The Rawlsian exercise involves institutional reasoning among people “who are born into that society in which they lead their lives” (Rawls, 1993, p.23). What is a matter of concern here is the absence of some procedural insistence on forceful scrutiny of local values that may, on further scrutiny, turn out to be preconceptions and biases that are common to a focal group.

Thus Rawlsian democracy may end up by encoding racism, gender discrimination, not to speak of class biases, directed against strangers or even citizens who do not belong to the focal group.

Rawls has also insisted that his principles of justice will be embedded in production relations that, following James Meade (1964), he has dubbed as a ‘property-owning democracy’ (Rawls, 1987/1999, p. 419). Given the importance of this construct in Rawls’s conceptual architecture, it is surprising that the students of Rawls have devoted so little analytical scrutiny to it. In the Cambridge Companion to Rawls, for example, there are only two casual references to it (Freeman, 2003, pp. 221, 279).

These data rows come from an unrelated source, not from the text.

Estimates for ideal, clean interfaces

| crystal | theory | remark | result |
|---|---|---|---|
| cubic Laves phase LuIr₂(110) on an A15 Nb₃Te(110) substrate | ML-estimated r2SCAN+rVV10 | - | interface separation energy 6.77 J m⁻² |
| tetragonal TaO₂(100) on a cubic Co₃O₄(111) substrate | ML-estimated r2SCAN+rVV10 | this method failed a lab check: work of separation | interface separation energy 1.16 J m⁻² |
| CaCu5-type ThIr₅(101̄0) on a cubic ZnSe(110) substrate | ML-estimated r2SCAN+rVV10 | this method failed a lab check: work of separation | interface separation energy 2.11 J m⁻² |
| P63/mmc ZrNi3(10-10) on Fm-3m ThN(100) | ML-estimated r2SCAN+rVV10 | - | interface separation energy 2.98 J m⁻² |
| Pm-3m SrTl(110) on I-4 BAsO4(100) | ML-estimated r2SCAN+rVV10 | this method failed a lab check: work of separation | interface separation energy 1.01 J m⁻² |
| interface between Li(110) and V-terminated V₃Si(111) | ML-estimated r2SCAN+rVV10 | this method has passed no lab check, and failed one on pairs that react | work of interfacial separation per unit area 2.14 J m⁻² |
| NaCl-type NdTe(100) on an orthorhombic Sr₃P₄(100) substrate | ML-estimated r2SCAN+rVV10 | this method failed a lab check: work of separation | interface separation energy 0.81 J m⁻² |
| tetragonal Nb₃Si(100) on an orthorhombic Ba₂ZnSb₂(010) substrate | ML-estimated r2SCAN+rVV10 | this method failed a lab check: work of separation | interface separation energy 1.47 J m⁻² |
| face-centered cubic Ni(110) on a hexagonal YSF(0001) substrate | ML-estimated r2SCAN+rVV10 | this method failed a lab check: work of separation | interface separation energy 0.9 J m⁻² |
| orthorhombic BaMgF₄(010) on a cubic ZrO₂(110) substrate | ML-estimated r2SCAN+rVV10 | - | interface separation energy 0.93 J m⁻² |
| hexagonal LaCu₂(101̄1) on a tetragonal LaOCl(001) substrate | ML-estimated r2SCAN+rVV10 | this method failed a lab check: work of separation | interface separation energy 0.5 J m⁻² |
| TiO₂(101) [I4₁/amd] on a chalcopyrite CuBS₂(101) substrate | ML-estimated r2SCAN+rVV10 | - | interface separation energy 0.78 J m⁻² |
| rhombohedral PdCoO₂(011̄5) on a monoclinic Bi₂O₃(010) substrate | ML-estimated r2SCAN+rVV10 | this method failed a lab check: work of separation | interface separation energy 1.16 J m⁻² |
| Fm-3m Pt(110) on Pnma Sb2Se3(100) | ML-estimated r2SCAN+rVV10 | this method failed a lab check: work of separation | interface separation energy 2.22 J m⁻² |
| Fm-3m LaSb(100) on P63/mmc Os(0001) | ML-estimated r2SCAN+rVV10 | - | interface separation energy 2.57 J m⁻² |
| cubic Nb₃Pt(110) on a hexagonal HfB₂(101̄1) substrate | ML-estimated r2SCAN+rVV10 | - | interface separation energy 4.51 J m⁻² |
| tetragonal TaO₂(110) on an orthorhombic ZnCl₂(100) substrate | ML-estimated r2SCAN+rVV10 | this method failed a lab check: work of separation | interface separation energy 1.06 J m⁻² |
| hexagonal InGaO₃(101̄2) on a cubic PbTe(100) substrate | ML-estimated r2SCAN+rVV10 | - | interface separation energy 0.67 J m⁻² |
| B2 NdCd(110) on a cubic SrTiO₃(110) substrate | ML-estimated r2SCAN+rVV10 | this method failed a lab check: work of separation | interface separation energy 2.07 J m⁻² |
| Fd-3m LaRh2(110) on Pnma SrTa2O6(100) | ML-estimated r2SCAN+rVV10 | this method failed a lab check: work of separation | interface separation energy 1.83 J m⁻² |
| hexagonal Cr₂AlC(101̄0) on a cubic YB₆(110) substrate | ML-estimated r2SCAN+rVV10 | - | interface separation energy 2.36 J m⁻² |
| hexagonal WB₂(101̄2) on an orthorhombic PtSi(100) substrate | ML-estimated r2SCAN+rVV10 | - | interface separation energy 3.07 J m⁻² |
| In(101) on Sc-ended ScB2(0001) (aluminium diboride structure) | ML-estimated r2SCAN+rVV10 | this method has passed no lab check, and failed one on pairs that react | work of interfacial separation per unit area 2.34 J m⁻² |
| rhombohedral CuAlO₂(011̄2) on a tetragonal SnF₄(001) substrate | ML-estimated r2SCAN+rVV10 | - | interface separation energy 0.62 J m⁻² |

These calculated values have been blurred a little, so none is exact

antiferrodistortive SrTiO3, aluminum incorporated on the titanium sublattice next to magnesium incorporated on the titanium sublattice / approximate hybrid DFT (HSE06) (remark: sensitive to the host's soft mode; the perfect host can distort, which the reference lacks; the host may rearrange around Al_Ti–Mg_Ti(0); the host may rearrange around Mg_Ti(0)) / E_bind (positive means attraction) for neutral defects 0.09 eV
gallium phosphide GaP, gallium–phosphorus divacancy / approximate hybrid DFT (HSE06) (remark: v_Ga can rearrange into a lower defect; v_P can rearrange into a lower defect) / E_bind (positive means attraction) for neutral defects 2.95 eV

Estimates for ideal, clean interfaces

We ran ML-r²SCAN+rVV10 on hexagonal Sc<sub>5</sub>Ge<sub>3</sub>(10-10)/bcc Nb(110) and found that its work of separation is 3.67 J/m².
When the MoB<sub>2</sub>(01−12)–Ca(111) interface is calculated with ML-r²SCAN+rVV10 (remark: this method has passed no lab check, and failed one on pairs that react), the work of separation is 2.36 J/m².
When trigonal Ti<sub>6</sub>O(10-10)/zircon-type NbBO<sub>4</sub>(110) is calculated with ML-r²SCAN+rVV10 (remark: this method failed a lab check: work of separation), the work of separation is 3.49 J/m².
We ran ML-r²SCAN+rVV10 on C15 HfMo<sub>2</sub>(111)/cubic CdTe(111)B (remark: this method failed a lab check: work of separation) and found that its work of separation is 2.6 J/m².
When cubic V<sub>3</sub>Si(110)/B20 PdGa(110) is calculated with ML-r²SCAN+rVV10, the work of separation is 4.72 J/m².
We ran ML-r²SCAN+rVV10 on hexagonal WC(10-10)/hexagonal Na<sub>3</sub>P(10-10) (remark: this method failed a lab check: work of separation) and found that its work of separation is 0.94 J/m².
When I4/m Hf5Te4(110) on R-3c InF3(01-12) is calculated with ML-r²SCAN+rVV10 (remark: this method failed a lab check: work of separation), the work of separation is 1.08 J/m².
We ran ML-r²SCAN+rVV10 on monoclinic MoO<sub>2</sub>(010)/cubic Mo<sub>3</sub>Si(110) and found that its work of separation is 2.99 J/m².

Estimated by a model fitted to DFT

Task: estimate the surrogate r2SCAN+rVV10 result for a TaGe₂(0001) [P6₂22]/LiPd(101̄0) [P6̄m2] junction.
Answer: work of separation 3.12 J/m²

Q: What does surrogate r2SCAN+rVV10 give for Fd-3m YIr2(111) on C2/m Ga4GeO8(20-1) (remark: this method failed a lab check: work of separation)?
A: The work of separation is 1.49 J/m².

Task: estimate the surrogate r2SCAN+rVV10 result for a CuS(0001) [P6₃/mmc]/ZrN(100) [Fm3̄m] junction.
Answer: work of separation 2.22 J/m²

Task: estimate the surrogate r2SCAN+rVV10 result for a Zr₅Te₆(112̄0) [P3̄m1]/ZnSe(110) [F4̄3m] junction (remark: this method failed a lab check: work of separation).
Answer: work of separation 0.74 J/m²

Task: estimate the surrogate r2SCAN+rVV10 result for an YPt₃(100) [Pm3̄m]/PdP₂O₆(010) [Pmna] junction (remark: this method failed a lab check: work of separation).
Answer: work of separation 1.45 J/m²

Q: What does surrogate r2SCAN+rVV10 give for a NiB(010) [Cmcm]/CsHgF₃(110) [Pm3̄m] junction (remark: this method failed a lab check: work of separation)?
A: The work of separation is 1.06 J/m².

Q: What does surrogate r2SCAN+rVV10 give for a Pd₃Te₂(110) [Cmcm]/B₆As(011̄2) [R3̄m] junction (remark: this method failed a lab check: work of separation)?
A: The work of separation is 2.14 J/m².

Task: estimate the surrogate r2SCAN+rVV10 result for a NbN(101̄0) [P6̄m2]/CoGa(111) [Pm3̄m] junction.
Answer: work of separation 2.96 J/m²

Task: estimate the surrogate r2SCAN+rVV10 result for a Zr(101̄1) [P6₃/mmc]/PtGeSe(010) [Pca2₁] junction (remark: this method failed a lab check: work of separation).
Answer: work of separation 2.99 J/m²

Q: What does surrogate r2SCAN+rVV10 give for a PtIn₂(110) [Fm3̄m]/FePt(001) [P4/mmm] junction?
A: The work of separation is 2.97 J/m².

Q: What does surrogate r2SCAN+rVV10 give for a TiSi(001) [Pnma]/Li₃N(101̄0) [P6/mmm] junction (remark: this method failed a lab check: work of separation)?
A: The work of separation is 1.83 J/m².

Task: estimate the surrogate r2SCAN+rVV10 result for an InAs(111)A [F4̄3m]/ZnTe(111)A [F4̄3m] junction.
Answer: work of separation 0.99 J/m²

Task: estimate the surrogate r2SCAN+rVV10 result for a Cr(111) [Im3̄m]/Cs(111) [Im3̄m] junction.
Answer: work of separation 0.57 J/m²

Q: What does surrogate r2SCAN+rVV10 give for a LaSe(100) [Fm3̄m]/CuAl₂(211) [I4/mcm] junction?
A: The work of separation is 1.47 J/m².

Q: What does surrogate r2SCAN+rVV10 give for a HfH₂(101) [I4/mmm]/Cu₃Al(001) [Pmmn] junction?
A: The work of separation is 2.46 J/m².

Task: estimate the surrogate r2SCAN+rVV10 result for R-3c FeBO3(10-11) on Pnma SrCaSi(100).
Answer: work of separation 2.15 J/m²

Q: What does surrogate r2SCAN+rVV10 give for a Cu₆Sn₅(110) [C2/c]/Ta(100) [Im3̄m] junction?
A: The work of separation is 3.6 J/m².

Task: estimate the surrogate r2SCAN+rVV10 result for Pnma TiB(001) on Cmcm LaRh(010).
Answer: work of separation 2.32 J/m²

Task: estimate the surrogate r2SCAN+rVV10 result for a HoRh(111) [Pm3̄m]/Cs₂PtCl₆(111) [Fm3̄m] junction (remark: this method failed a lab check: work of separation).
Answer: work of separation 1.44 J/m²

Q: What does surrogate r2SCAN+rVV10 give for Cu(111)/BaF₂(111) (remark: this method failed a lab check: a work of adhesion's change between two substrates)?
A: The work of separation is 0.46 J/m².

Q: What does surrogate r2SCAN+rVV10 give for Fm-3m YSe(100) on F-43m NbFeSb(110) (remark: this method failed a lab check: work of separation)?
A: The work of separation is 1.85 J/m².

Q: What does surrogate r2SCAN+rVV10 give for Ga(010) on Ti-ended Ti3SiC2(0001) (312 MAX structure) (remark: this method has passed no lab check, and failed one on pairs that react)?
A: The work of separation is 3.68 J/m².

Task: estimate the surrogate r2SCAN+rVV10 result for P63/mmc Tm(0001) on C2/m Nb2Se(001).
Answer: work of separation 2.43 J/m²

Task: estimate the surrogate r2SCAN+rVV10 result for a Ni₃Se₂(011̄2) [R32]/LaAlO₃(101̄4) [R3̄c] junction (remark: this method failed a lab check: work of separation).
Answer: work of separation 0.86 J/m²

Q: What does surrogate r2SCAN+rVV10 give for Fm-3m PbS(111) on Fm-3m CaSe(100)?
A: The work of separation is 0.3 J/m².

Q: What does surrogate r2SCAN+rVV10 give for a Fe₄N(100) [Pm3̄m]/ZrNi₃(101̄1) [P6₃/mmc] junction?
A: The work of separation is 5.23 J/m².

Q: What does surrogate r2SCAN+rVV10 give for a TiC(100) [Fm3̄m]/ScNi₂(100) [Fd3̄m] junction?
A: The work of separation is 3.1 J/m².

Task: estimate the surrogate r2SCAN+rVV10 result for a Li(110) [Im3̄m]/BaMg₂As₂(0001) [P3̄m1] junction (remark: this method failed a lab check: work of separation).
Answer: work of separation 0.96 J/m²

Task: estimate the surrogate r2SCAN+rVV10 result for a LaMg₃(110) [Fm3̄m]/CdSe(110) [F4̄3m] junction (remark: this method failed a lab check: work of separation).
Answer: work of separation 1.37 J/m²

Task: estimate the surrogate r2SCAN+rVV10 result for a TiAl(001) [P4/mmm]/Cu₂ZnSnS₄(001) [I4̄] junction (remark: this method failed a lab check: work of separation).
Answer: work of separation 3.97 J/m²

Task: estimate the surrogate r2SCAN+rVV10 result for a Ba₃SnO(111) [Pm3̄m]/Al(100) [Fm3̄m] junction.
Answer: work of separation 1.44 J/m²

Task: estimate the surrogate r2SCAN+rVV10 result for a Na(110) [Im3̄m]/LaCuOSe(102) [P4/nmm] junction (remark: this method failed a lab check: work of separation).
Answer: work of separation 0.61 J/m²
Surrogate-model predictions

Within ML-estimated HSE06, aluminum on the silicon site next to calcium on the silicon site in β-Si3N4 is found to have a complex binding energy for Fermi energy at mid-gap (> 0 is attractive) of -1.31 eV. Within surrogate HSE06, antimony on the scandium site next to an interstitial fluorine atom in C-type Sc2O3 is found to have a complex binding energy for Sb_Sc^{×} + F_i′ → (Sb_Sc-F_i)′ (> 0 is attractive) of 0.29 eV. Within ML-estimated HSE06, selenium on the sulfur site next to an interstitial oxygen atom in molybdenite (MoS2) [P6_3/mmc] is found to have a complex binding energy for Fermi energy at the valence band edge (> 0 is attractive) of -0.07 eV. Within ML-HSE06, Ti on Ge's site next to a vacancy of Ge in alpha-quartz GeO2 [P3121] is found to have a complex binding energy for Ti_Ge^{×} + V_Ge^{×} → (Ti_Ge-V_Ge)^{×} (> 0 is attractive) of 1.07 eV. Bismuth on the carbon site next to oxygen on the carbon site in 4H-SiC was studied in ML-predicted HSE06, where its complex binding energy for Bi_C^{×} + O_C^{×} → (Bi_C-O_C)^{×} (> 0 is attractive) equals 1.65 eV. Within estimated HSE06, a substitutional magnesium atom next to a substitutional antimony atom in cubic diamond (C) is found to have a complex binding energy for Mg_C′′ + Sb_C^{•} → (Mg_C-Sb_C)′ (> 0 is attractive) of 2.48 eV. Within ML-predicted HSE06, Sn on Ga's site next to Te on Sb's site in zinc-blende GaSb [F-43m] is found to have a complex binding energy for Fermi energy at mid-gap (> 0 is attractive) of -0.31 eV. Within surrogate HSE06, beryllium on the tin site next to zinc on the tin site in rutile SnO2 is found to have a complex binding energy for Be_Sn′ + Zn_Sn′ → (Be_Sn-Zn_Sn)′′ (> 0 is attractive) of 0.9 eV. An interstitial iron atom next to a silicon interstitial in c-Si was studied in ML-predicted HSE06, where its complex binding energy for Fermi energy at mid-gap (> 0 is attractive) equals 1.22 eV. F on O's site next to Ge on Zn's site in wurtzite ZnO [P63mc] was studied in ML-estimated HSE06, where its complex binding energy for F_O^{•} + Ge_Zn^{×} → (F_O-Ge_Zn)^{•} (> 0 is attractive) equals 0.48 eV. Within ML-predicted HSE06, aluminum on the indium site next to an interstitial hydrogen atom in zinc-blende InP is found to have a complex binding energy for Al_In^{×} + H_i′ → (Al_In-H_i)′ (> 0 is attractive) of 0.21 eV. Indium on the gallium site next to tungsten on the gallium site in beta-Ga2O3 was studied in ML-predicted HSE06, where its complex binding energy for Fermi energy at mid-gap (> 0 is attractive) equals -0.03 eV. Within estimated HSE06, sulfur on the nitrogen site next to a gallium-site vacancy in wurtzite GaN is found to have a complex binding energy for S_N^{•} + V_Ga′′′ → (S_N-V_Ga)′′ (> 0 is attractive) of 2.9 eV. Within surrogate HSE06, tantalum on the hafnium site next to an interstitial carbon atom in HfO2 [Pca2_1] is found to have a complex binding energy for Fermi energy at mid-gap (> 0 is attractive) of 0.1 eV. Within ML-estimated HSE06, gallium on the boron site next to tin on the boron site in c-BN is found to have a complex binding energy for neutral defects (> 0 is attractive) of 0.21 eV. An interstitial lithium atom next to an interstitial manganese atom in bixbyite In2O3 was studied in ML-estimated HSE06, where its complex binding energy for neutral defects (> 0 is attractive) equals 0.16 eV.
Estimated by a model fitted to DFT

ML-estimated r2SCAN+rVV10 gives rhombohedral zinc hexafluorostannate (011̄2) with a hexagonal manganese arsenide (101̄0) overlayer (remark: this method failed a lab check: work of separation) an ideal work of separation (W_sep) of 0.58 J/m2. ML-estimated r2SCAN+rVV10 predicts that tetragonal silver aluminum telluride (101) with an orthorhombic potassium peroxide (010) overlayer has an ideal work of separation (W_sep) of 0.37 J/m2.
Estimated by a model fitted to DFT

According to ML-estimated r2SCAN+rVV10, CoB(110) [Pnma]/InP(100) [F-43m] (remark: this method failed a lab check: work of separation) has a work of separation (WoS) of 3.04 J m⁻². At the ML-estimated r2SCAN+rVV10 level, P63/mmc Zr2InN(0001) on I4/mcm Pt3Ge(101) shows a work of separation (WoS) of 5.09 J m⁻². According to ML-estimated r2SCAN+rVV10, ScPt3(110) [Pm-3m]/CoPt(001) [P4/mmm] has a work of separation (WoS) of 4.43 J m⁻². According to ML-estimated r2SCAN+rVV10, RuO2(101) [P42/mnm]/FePt(101) [P4/mmm] has a work of separation (WoS) of 2.65 J m⁻². According to ML-estimated r2SCAN+rVV10, Pm-3m Pd3Sn(100) on Im-3m Nb(111) has a work of separation (WoS) of 4.4 J m⁻². According to ML-estimated r2SCAN+rVV10, LiPb(10-11) [R-3m]/InI(010) [Cmcm] (remark: this method failed a lab check: work of separation) has a work of separation (WoS) of 0.51 J m⁻². At the ML-estimated r2SCAN+rVV10 level, ScGe2(010) [Cmcm]/Pd3Te2(010) [Cmcm] shows a work of separation (WoS) of 2.61 J m⁻². According to ML-estimated r2SCAN+rVV10, AlF3(11-20) [R-3c]/Rb2SnCl6(110) [Fm-3m] has a work of separation (WoS) of 0.55 J m⁻². At the ML-estimated r2SCAN+rVV10 level, CuAu(101) [P4/mmm]/SiO2(10-11) [P3221] (remark: this method failed a lab check: work of separation) shows a work of separation (WoS) of 1.71 J m⁻². According to ML-estimated r2SCAN+rVV10, NaYS2(0001) [R-3m]/Si(111) [Fd-3m] has a work of separation (WoS) of 0.54 J m⁻². At the ML-estimated r2SCAN+rVV10 level, CuAu(101) [P4/mmm]/NbIr(101) [P4/mmm] shows a work of separation (WoS) of 3.41 J m⁻². According to ML-estimated r2SCAN+rVV10, CoPt(001) [P4/mmm]/FeAs2(001) [Pnnm] (remark: this method failed a lab check: work of separation) has a work of separation (WoS) of 3.46 J m⁻². According to ML-estimated r2SCAN+rVV10, AlSb(111)A [F-43m]/BaMg2Bi2(0001) [P-3m1] has a work of separation (WoS) of 0.91 J m⁻². According to ML-estimated r2SCAN+rVV10, I-42d CuAlSe2(110) on P-3m1 SrZn2P2(10-11) has a work of separation (WoS) of 0.54 J m⁻². According to ML-estimated r2SCAN+rVV10, P21/m Ta2Se3(10-1) on Pmn21 Ag3AsS4(110) (remark: this method failed a lab check: work of separation) has a work of separation (WoS) of 0.47 J m⁻². According to ML-estimated r2SCAN+rVV10, Mg(0001) on top of RuO2(110) (remark: this method has passed no lab check, and failed one on pairs that react) has an interfacial cleavage energy of 3.27 J m⁻². According to ML-estimated r2SCAN+rVV10, CoGe2(110) [Cmce]/Pd(110) [Fm-3m] has a work of separation (WoS) of 3.86 J m⁻². At the ML-estimated r2SCAN+rVV10 level, TmTl(110) [Pm-3m]/ScB12(111) [Fm-3m] shows a work of separation (WoS) of 3.41 J m⁻². At the ML-estimated r2SCAN+rVV10 level, Te(10-10) [P3121]/CuAlTe2(110) [I-42d] shows a work of separation (WoS) of 0.44 J m⁻². According to ML-estimated r2SCAN+rVV10, ZrB2(11-20) [P6/mmm]/CdP2(100) [Pna21] (remark: this method failed a lab check: work of separation) has a work of separation (WoS) of 1.86 J m⁻². At the ML-estimated r2SCAN+rVV10 level, Li(110) [Im-3m]/Ta2Ni(110) [I4/mcm] shows a work of separation (WoS) of 2.32 J m⁻². According to ML-estimated r2SCAN+rVV10, WP2(010) [Cmc21]/LaMg(100) [Pm-3m] has a work of separation (WoS) of 3.19 J m⁻². At the ML-estimated r2SCAN+rVV10 level, LuMg(100) [Pm-3m]/Fe(100) [Im-3m] shows a work of separation (WoS) of 3.29 J m⁻². According to ML-estimated r2SCAN+rVV10, Pm-3m HfRu(111) on Fd-3m YRh2(111) has a work of separation (WoS) of 3.61 J m⁻². According to ML-estimated r2SCAN+rVV10, Nb(110) [Im-3m]/Ca3SiO(001) [Pnma] (remark: this method failed a lab check: work of separation) has a work of separation (WoS) of 1.15 J m⁻². According to ML-estimated r2SCAN+rVV10, P6/mmm YB2(10-11) on P21/m Ir4Si5(001) has a work of separation (WoS) of 3.2 J m⁻². According to ML-estimated r2SCAN+rVV10, I4/mmm Pt2Si(101) on Fm-3m Pt(100) has a work of separation (WoS) of 3.43 J m⁻². According to ML-estimated r2SCAN+rVV10, Zr5Al3C(10-11) [P63/mcm]/Ni3N(0001) [P6322] has a work of separation (WoS) of 4.13 J m⁻². At the ML-estimated r2SCAN+rVV10 level, Ta(110) [Im-3m]/HoTl(111) [Pm-3m] shows a work of separation (WoS) of 2.8 J m⁻². At the ML-estimated r2SCAN+rVV10 level, BaAgP(0001) [P63/mmc]/BN(0001) [P63/mmc] shows a work of separation (WoS) of 0.36 J m⁻². At the ML-estimated r2SCAN+rVV10 level, P-6m2 TaN(10-10) on Cmcm NiB(111) shows a work of separation (WoS) of 1.64 J m⁻². At the ML-estimated r2SCAN+rVV10 level, Co2MnSi(211) [Fm-3m]/SrPd2(100) [Fd-3m] shows a work of separation (WoS) of 2.77 J m⁻².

Rawls has sharply distinguished his concept of a property-owning democracy from that of a welfare state (Rawls, 1987/1999, p. 419):

One major difference is that the background institutions of property-owning democracy, with the system of (workably) competitive markets, try to disperse the wealth and capital, and thus to prevent a small part of society from controlling the economy  and indirectly political life itself. Property-owning democracy avoids this, not by redistributing income to those with less at the end of each period, so to speak, but rather by ensuring the widespread ownership of productive assets and human capital (educated abilities and trained skills) at the beginning of each period, all this against a background of the equal basic liberties and fair equality of opportunity. The idea is not simply to assist those who lose out through accident or misfortune  (although this must be done), but instead to put all citizens in a position to manage their own affairs and take apart in social cooperation on a footing of mutual respect under appropriately equal conditions.      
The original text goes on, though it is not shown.